## [What the task asks]
Look through the listing for the string "film" and copy out every line that holds it.

(Records for this task Opens)

Computed values

We ran r2SCAN+rVV10 on a (0001) thin film of Al<sub>3</sub>La (approximately 9 Å thick) and found that its work function Φ is 3.3 eV.

We ran PBE on the (11-20) Ga<sub>2</sub>SiTe surface (space group P3m1) (8.3 Å thick) and found that its ionisation energy is 4.9 eV.

We ran PBE on the (1 0 0) O<sub>4</sub>TiW surface (space group Imm2) (8.0 Å thick) and found that its ionisation energy is 3.7 eV.

We ran rev-vdW-DF2 on ordered GeSe<sub>0.5</sub>Te<sub>0.5</sub> (space group P2<sub>1</sub>/m) and found that its a is 4.273 Å, its length of lattice vector b is 4.093 Å, its lattice constant c is 11.80 Å, its crystallographic density D<sub>x</sub> is 5.705 g/cm3, its mean nearest-neighbour distance is 2.685 Å and its lattice parameter β (conventional cell) is 97.26 deg.

We ran PBE on HgSSe<sub>7</sub>Zn<sub>7</sub> (space group Pm) and found that its harmonic mean of the directional hole effective masses is 0.243 m_0 and its E<sub>mix</sub> (ref. HgZn<sub>7</sub>S<sub>8</sub> and HgZn<sub>7</sub>Se<sub>8</sub>, both Pm) is 2.982 meV per atom.

When Co<sub>4</sub>CuNiS<sub>8</sub> (space group F-43m) is calculated with MACE-MPA-0 (machine-learned potential), the ΔH<sub>f</sub> is -0.4 eV/atom.

When an atomically thin sheet of ordered ZrS<sub>0.5</sub>Se<sub>1.5</sub> (space group Cm) (thickness of 3 layers) is calculated with revTPSS, the theoretical band gap E<sub>g</sub> is 0.5 eV.

When AlGaInS<sub>2</sub>Te<sub>2</sub> (space group Pm) is calculated with r2SCAN (remark: doubtful: it includes the strain energy of another functional's geometry), the E<sub>mix</sub> (ref. In<sub>2</sub>GaTe<sub>2</sub>S<sub>2</sub> and Al<sub>2</sub>GaTe<sub>2</sub>S<sub>2</sub>, both Pm) is 15.95 meV per atom.

We ran LDA on the (11-20) surface of TiS (space group P-6m2) (8.1 Å film) and found that its work function Φ is 3.9 eV.

When a neutral Cd vacancy in CdBiO2Br (space group P21/m) (30-atom cell) is calculated with HSE06, the theoretical largest gap near E<sub>F</sub> is 2.852 eV and the theoretical HOMO-LUMO energy gap ΔE<sub>HL</sub> is 0.836 eV. When CdBiO2Br (alloy, I4/mmm) is measured, the band gap is 2.76 eV (nanostructure, diffuse reflectance).

When GaAl2N3 (space group Cm) is calculated with PBEsol, the average distance from Ga to its 4 nearest neighbors is 1.946 Å.

We ran PBEsol on As on the Te site (AsTe) in a sheet of MoTe<sub>2</sub> (dopant: As, 12.5%) (remark: doubtful: the moment doesn't fit the electron count, so bands are partly filled on this k-mesh) and found that its total magnetic moment per cell is 0.603 Bohr magnetons and its largest atomic spin magnetic moment is 0.100 Bohr magnetons.

We ran PBEsol on the (1 0 1) ordered W<sub>0.5</sub>Mo<sub>0.5</sub>Si<sub>2</sub> surface (space group P4/mmm) (11.9 Å thick) and found that its theoretical band gap E<sub>g</sub> is 0.0 eV.

When an atomically thin sheet of PtS<sub>2</sub>Se<sub>2</sub>Sn (space group Pm) (thickness of 3 layers) is calculated with PBEsol (remark: doubtful), the ionisation energy is 5.9 eV.

When O substituting for C (next to 3 Ge and 1 Si) in GeSi3C (space group P1) (1 in 6) is calculated with r2SCAN, the mean density of states in a window of roughly ±0.4 eV centred on E<sub>F</sub> is 0.054 states/eV per atom.

When Rb2SnBr4Cl2 (space group I4/mmm) is calculated with PBEsol, the cell volume per atom is 32 Å^3/atom.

(Records for this task Closes)

## [Problem solution]
We ran r2SCAN+rVV10 on a (0001) thin film of Al<sub>3</sub>La (approximately 9 Å thick) and found that its work function Φ is 3.3 eV.
We ran LDA on the (11-20) surface of TiS (space group P-6m2) (8.1 Å film) and found that its work function Φ is 3.9 eV.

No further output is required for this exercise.